Fortunately for them, in the hyperlinked world it is not necessary to airbrush dissenters out of the group photograph. You can simply wait for Google's PageRank to promote the ideas the A-list find acceptable and linkworthy to the top of the page, while the websites of apostates disappear below the fold and out of history. Who needs a memory hole when the world's favourite search engine does the job so effectively?
Whatever analogy we choose, one thing is clear — any group with influence needs people outside that group who will criticise it. In the real world of politics and society, journalists do that — proper journalists who know what having principles means, who aim for objectivity while accepting that it is unattainable, and who are open about who pays them and who they work with.

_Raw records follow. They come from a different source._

First-principles data

LDA gives a sheet of 1T-PtSe2 [P-3m1] (2 layers) an electron affinity (EA) of 4.88 eV.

DFT results

- CdHgSSe [P3m1], +0.8% uniaxial strain along [0001]: DFT-PBEsol unit-cell parameter a 4.227 angstrom, lattice constant c 6.967 angstrom, ρ 6.532 g/cm^3, mean nearest-neighbor separation 2.566 angstrom, minimum distance from Cd to its nearest neighbors 2.537 angstrom, longest Cd bond length in the first coordination shell 2.620 angstrom
- rhombohedral CdCs₂SeSO₆ [R3m, #160]: DFT-r2SCAN unit-cell parameter a 5.760 angstrom, lattice constant c 21.02 angstrom, ρ 4.826 g/cm^3, mean nearest-neighbor separation 1.968 angstrom, minimum distance from S to its nearest neighbors 1.542 angstrom, longest S bond length in the first coordination shell 1.542 angstrom
- orthorhombic ordered Zr₀.₅Ti₀.₅Ge [Pmmn, #59]: DFT-PBEsol unit-cell parameter a 3.784 angstrom, lattice parameter b 7.461 angstrom, lattice constant c 4.870 angstrom, ρ 6.867 g/cm^3, mean nearest-neighbor separation 2.644 angstrom
- orthorhombic ordered In₀.₂Ga₀.₈P [Imm2, #44], +3% uniaxial deformation along [100]: DFT-PBE unit-cell parameter a 4.069 angstrom, lattice parameter b 19.78 angstrom, lattice constant c 5.523 angstrom, ρ 4.098 g/cm^3, mean nearest-neighbor separation 2.402 angstrom, minimum distance from P to its nearest neighbors 2.382 angstrom
- rhombohedral Ga₃InCd₂O₈ [R3̄m, #166], -1.2% (0001) biaxial strain: DFT-PBEsol unit-cell parameter a 6.059 angstrom, lattice constant c 15.69 angstrom, ρ 6.757 g/cm^3, mean nearest-neighbor separation 2.037 angstrom, minimum distance from Cd to its nearest neighbors 2.147 angstrom, longest Cd bond length in the first coordination shell 2.165 angstrom
- ScInN2 [R-3m], -1.5% uniaxial strain along [0001]: DFT-PBE unit-cell parameter a 3.292 angstrom, lattice constant c 15.51 angstrom, ρ 6.424 g/cm^3, mean nearest-neighbor separation 2.280 angstrom, minimum distance from In to its nearest neighbors 2.340 angstrom, longest In bond length in the first coordination shell 2.340 angstrom
- C54 TiSi₂, under 6 GPa pressure: DFT-r2SCAN unit-cell parameter a 4.722 angstrom, lattice parameter b 8.114 angstrom, lattice constant c 8.437 angstrom, ρ 4.276 g/cm^3, mean nearest-neighbor separation 2.502 angstrom, minimum distance from Si to its nearest neighbors 2.494 angstrom [experiment: TiSi2 (Fddd): a = 4.8, b = 8.27, c = 8.55 Å (quoted from Rosenkranz and Frommeyer, on the paper's own axes); TiSi2 (Fddd) at ambient pressure: density = 4.07 g/cm³]
- cubic Al₄ZnMgO₈ [F4̄3m, #216]: DFT-PBE unit-cell parameter a 8.172 angstrom, ρ 3.963 g/cm^3, mean nearest-neighbor separation 1.939 angstrom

r2SCAN meta-GGA gives Al1 As3 In3 N1 (Cm) a density of states within about 0.2 eV of the Fermi level of 0.064 states/eV per atom.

DFT results

Y in place of Hf paired with a vacancy of O at the 180° domain wall on (010) in polar orthorhombic (Pca21) HfO2 (with the tetragonal pattern reversed and the polar layers in register, which is locally Pbca, charge +1, defect at (0, 0, 0) and (0.25, -0.25, 0.25) of the non-polar parent's cell, 3-fold O site, one defect per 53 Å² of wall, wall moving with oxygen crossing the cation plane) was studied in r²SCAN+rVV10 (remark: not checked against measurements), where its activation energy for motion of an equal area of pristine domain wall equals 0.826 eV.
O_N at the 180° domain wall parallel to (21-30) in hexagonal wurtzite AlN (an IDB* with a kink every 2½ cells, whose step moves those kinks, at -2% biaxial strain across the polar axis, charge +1, one defect per 81 Å² of wall) was studied in LDA on r²SCAN+rVV10 geometries (remark: not checked against measurements), where its activation energy for motion of an equal area of pristine domain wall equals 1.209 eV.
La_Hf–V_O complex at the 180° (010) domain wall in orthorhombic Pca2_1 HfO2 (with the tetragonal pattern reversed and the polar layers in register, which is locally Pbca, charge +1, defect at (0, 0, 0) and (0.25, -0.25, -0.25) of the non-polar parent's cell, 3-fold O site, one defect per 53 Å² of wall, wall moving with oxygen crossing the cation plane) was studied in PBEsol on r²SCAN+rVV10 geometries (remark: not checked against measurements), where its activation energy for motion of an equal area of pristine domain wall equals 0.806 eV.
Al_Hf–V_O complex at the 180° (010) domain wall in orthorhombic Pca2_1 HfO2 (with the tetragonal pattern reversed and the polar layers in register, which is locally Pbca, charge +1, defect at (0, 0, 0) and (-0.25, -0.25, -0.25) of the non-polar parent's cell, 3-fold O site, one defect per 53 Å² of wall, wall moving with oxygen crossing the cation plane) was studied in r²SCAN+rVV10 (remark: not checked against measurements), where its activation energy for motion of an equal area of pristine domain wall equals 0.826 eV.
Al_Hf–V_O complex at the 180° (100) domain wall in orthorhombic Pca2_1 Hf0.5Zr0.5O2 (with the tetragonal pattern reversed and the polar layers in register, cations ordered in planes that alternate along c, charge +1, defect at (0, 0, 0) and (0.25, -0.25, 0.25) of the non-polar parent's cell, 3-fold O site, one defect per 51 Å² of wall, wall moving with oxygen crossing the cation plane) was studied in HSE06 on r²SCAN+rVV10 geometries (remark: not checked against measurements), where its activation energy for motion of an equal area of pristine domain wall equals 0.106 eV.
Within LDA on r²SCAN+rVV10 geometries, La_Hf–V_O complex at the 180° (010) domain wall in orthorhombic Pca2_1 Hf0.5Zr0.5O2 (with the tetragonal pattern reversed and the polar layers in register, which is locally Pbca, cations ordered in planes that alternate along c, charge +1, defect at (0, 0, 0) and (0.25, -0.25, -0.25) of the non-polar parent's cell, 3-fold O site, one defect per 53 Å² of wall, wall moving with oxygen crossing the cation plane) (remark: not checked against measurements) is found to have an activation energy for motion of an equal area of pristine domain wall of 0.766 eV.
Compound, System, Theory, Remark, Result
[CeF(H2O)7]³⁺ in aqueous solution, "eight-coordinate square antiprism, spin singlet", B3LYP-D4/C-PCM with no outer waters, -, Ce–F bond length 2.047 Å; shortest Ce–Ow bond distance 2.435 Å; longest Ce–OH2 bond length 2.474 Å
the aqueous cleavage of the Si-O bond of Si(OSiH3)F2-OSiH3 (a cluster model of SiO2) by HF, "1 further explicit water, etchant at 1 mol/L, associative path", ωB97M-V/C-PCM//B3LYP-D4, this method missed its lab check; the change with temperature is unreliable, per-bond log10 TST rate (rate in s⁻¹) for 1 M etchant at T = 80 °C 2.0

r2SCAN+rVV10 run on Hf3NZn3 (space group Fd-3m, no. 227) finished: energy of formation = -0.83 eV per atom
r2SCAN+D4 run on VO(AsO4) (space group P4/n) finished: net moment = 0.00 μB per atom
r²SCAN run on potassium tetrasilicate wadeite, (10-11) face (remark: perhaps lowered by a distortion) finished: surface energy = 1.45 J/m²
PBEsol run on Sr(NO3)2 (space group Pa-3), (111) surface finished: surface energy = 0.20 J/m²
r²SCAN run on Cu22Yb6Zn (space group R3m, no. 160) finished: volume = 15.0 Å³ per atom
r²SCAN run on KCaSF (space group Pnma), (101) surface finished: surface energy = 0.36 J/m²
r²SCAN run on Mn2Pt5W (space group Cmmm, no. 65) finished: density = 17.63 g/cm³, energy above competing phases = 117 meV/atom, cohesive energy = 5.78 eV/atom, states at Fermi level = 0.46 per eV per atom
r2SCAN+U run on GeMgNiO4 (space group Imma, no. 74) finished: net moment = 0.00 μB per atom
derived from HSE06, and from the study of self-trapping (r2SCAN+rVV10, with the carrier's self-interaction removed) run on sodium peroxide (space group P-62m, no. 189) finished: computed band gap less the depth of the self-trapped hole's level = 1.52 eV
r2SCAN+rVV10 run on MnHf3Se7 (space group P-3) finished: shear modulus = 30 GPa, Young's modulus = 72 GPa
r2SCAN+rVV10 run on K3SbTe3 (space group R3m, no. 160), (11-20) face finished: semilocal ionisation energy = 3.25 eV, semilocal electron affinity = 2.20 eV
r²SCAN run on Mg32S6Se25Te (space group R3m, no. 160), (10-11) face finished: surface energy = 0.40 J/m²
r2SCANh run on Ag3Mg2O6Sb (space group C2/m, no. 12) finished: computed band gap = 2.23 eV
r²SCAN run on Cu16Cd7PtSi8Te8S24 (space group Cm), (111) surface finished: surface energy = 0.39 J/m²
r2SCAN+rVV10 run on Bi5Se8 (space group R-3m, no. 166) finished: density = 7.43 g/cm³, energy above competing phases = 53 meV/atom, cohesive energy = 3.01 eV/atom, states at Fermi level = 0.32 per eV per atom
TDDFT on the F centre (PBE0, in an embedded cluster) run on Cl6Rb4Sr (space group R-3c, no. 167) finished: mean energy of the F centre's absorption band by TDDFT = 2.41 eV, photon energy of the lowest part of the F centre's band by TDDFT = 2.18 eV, splitting of the F centre's band by TDDFT = 0.58 eV
HSEsol run on NaBa4Lu3H6O6 (space group P21/c) finished: energy of formation = -2.06 eV per atom
r²SCAN run on MgAl2SiP4 (space group Pmn21) finished: energy of formation = -0.63 eV per atom
r²SCAN run on Re5Sc3W (space group P63/mcm, no. 193) finished: volume = 17.3 Å³ per atom
r2SCAN+rVV10 run on Hf2Co2SnTe (space group P-4m2) finished: volume = 18.1 Å³ per atom
r2SCAN+DMFT at 600 K with a fixed double counting run on CaGeLu2Rh2Si2 (space group Cmcm, no. 63), double counting: fixed, kelvin: 600 finished: magnetic ions' share of the states at the poorer edge of the gap by DMFT, taken as 0 if there is no gap or a wide band sets it = 0.00 %
r²SCAN run on Ge2Se3Zn (space group Pmmn, no. 59) finished: energy of formation = -0.37 eV per atom
r²SCAN run on Ge7Hf6Pt7Sc (space group R3, no. 146) finished: shear modulus = 56 GPa, Young's modulus = 151 GPa
r²SCAN run on titanite-type NaO5PTi finished: density = 3.35 g/cm³, energy above competing phases = -17 meV/atom, cohesive energy = 5.73 eV/atom
r²SCAN run on BeHgS2 (space group I-42d, no. 122) finished: electrons' distance to the next band at their edge = 0.85 eV, holes' least distance to the next band, among the states near their edge = 0.11 eV, hole mass in the lightest direction = 0.75 mₑ, hole mass in the heaviest direction = 0.99 mₑ, distance from the holes' edge to the other spin's = 0.00 eV, holes' distance to the next band at their edge = 0.16 eV
HSE06 run on Ca5HfMgO8 (space group Immm, no. 71) finished: energy of formation = -3.06 eV per atom
r²SCAN run on titanium pyroarsenate (space group C2/c, no. 15) finished: electronic permittivity by r2SCAN = 4.00
r²SCAN run on Cr2Tc2Ti3 (space group R-3m, no. 166) finished: shear modulus = 77 GPa, Young's modulus = 196 GPa
r²SCAN run on Li2MgCl4 (space group Fd-3m) finished: bulk modulus = 33 GPa
r2SCAN+rVV10 run on GdGe6In11SeTe35 (space group P1, no. 1) (remark: the magnetic order is undecided) finished: net moment = 0.13 μB per atom
r2SCAN+rVV10 run on InSbTe3 (space group Pnma) finished: net moment = 0.00 μB per atom
HSE06 run on thallium tungstate (space group Pnma, no. 62) finished: computed band gap = 4.42 eV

crystal  space group  method  remark  relative energy taking the Immm atomic ordering with 67% unlike-species pairs as zero [meV/atom]
monoclinic Fe7Co2Al3  Cm  HSE06 hybrid DFT  doubtful: it includes the strain energy of another functional's geometry  -22.86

The enlightenment idea of privacy is breaking apart under the strain of new technologies, social tools and the emergence of the database state. We cannot hold back the tide, but we can use it as an opportunity to rethink what we understand by 'personality', how we engage and interact with others and where the boundaries can be put between the public and private. Those of us who are ahead of the curve when it comes to the adoption and use of technologies that undermine the old model of privacy have much to teach those who will come after us, and can offer advice and support to those who might be unhappy to have their movements, eating habits, friendships and patterns of media consumption made available to all. But every Twitterer, Tumblr, Dopplr or Brightkite user at Lift is sharing more data with more people than even the FBI under Hoover or the Stasi at the height of its powers could have dreamed of. And we do so willingly, hoping to benefit in unquantifiable ways from this unwarranted — in all senses — disclosure. I'll argue that we are in the vanguard of creating not just new forms of social organisation but new ways of being human.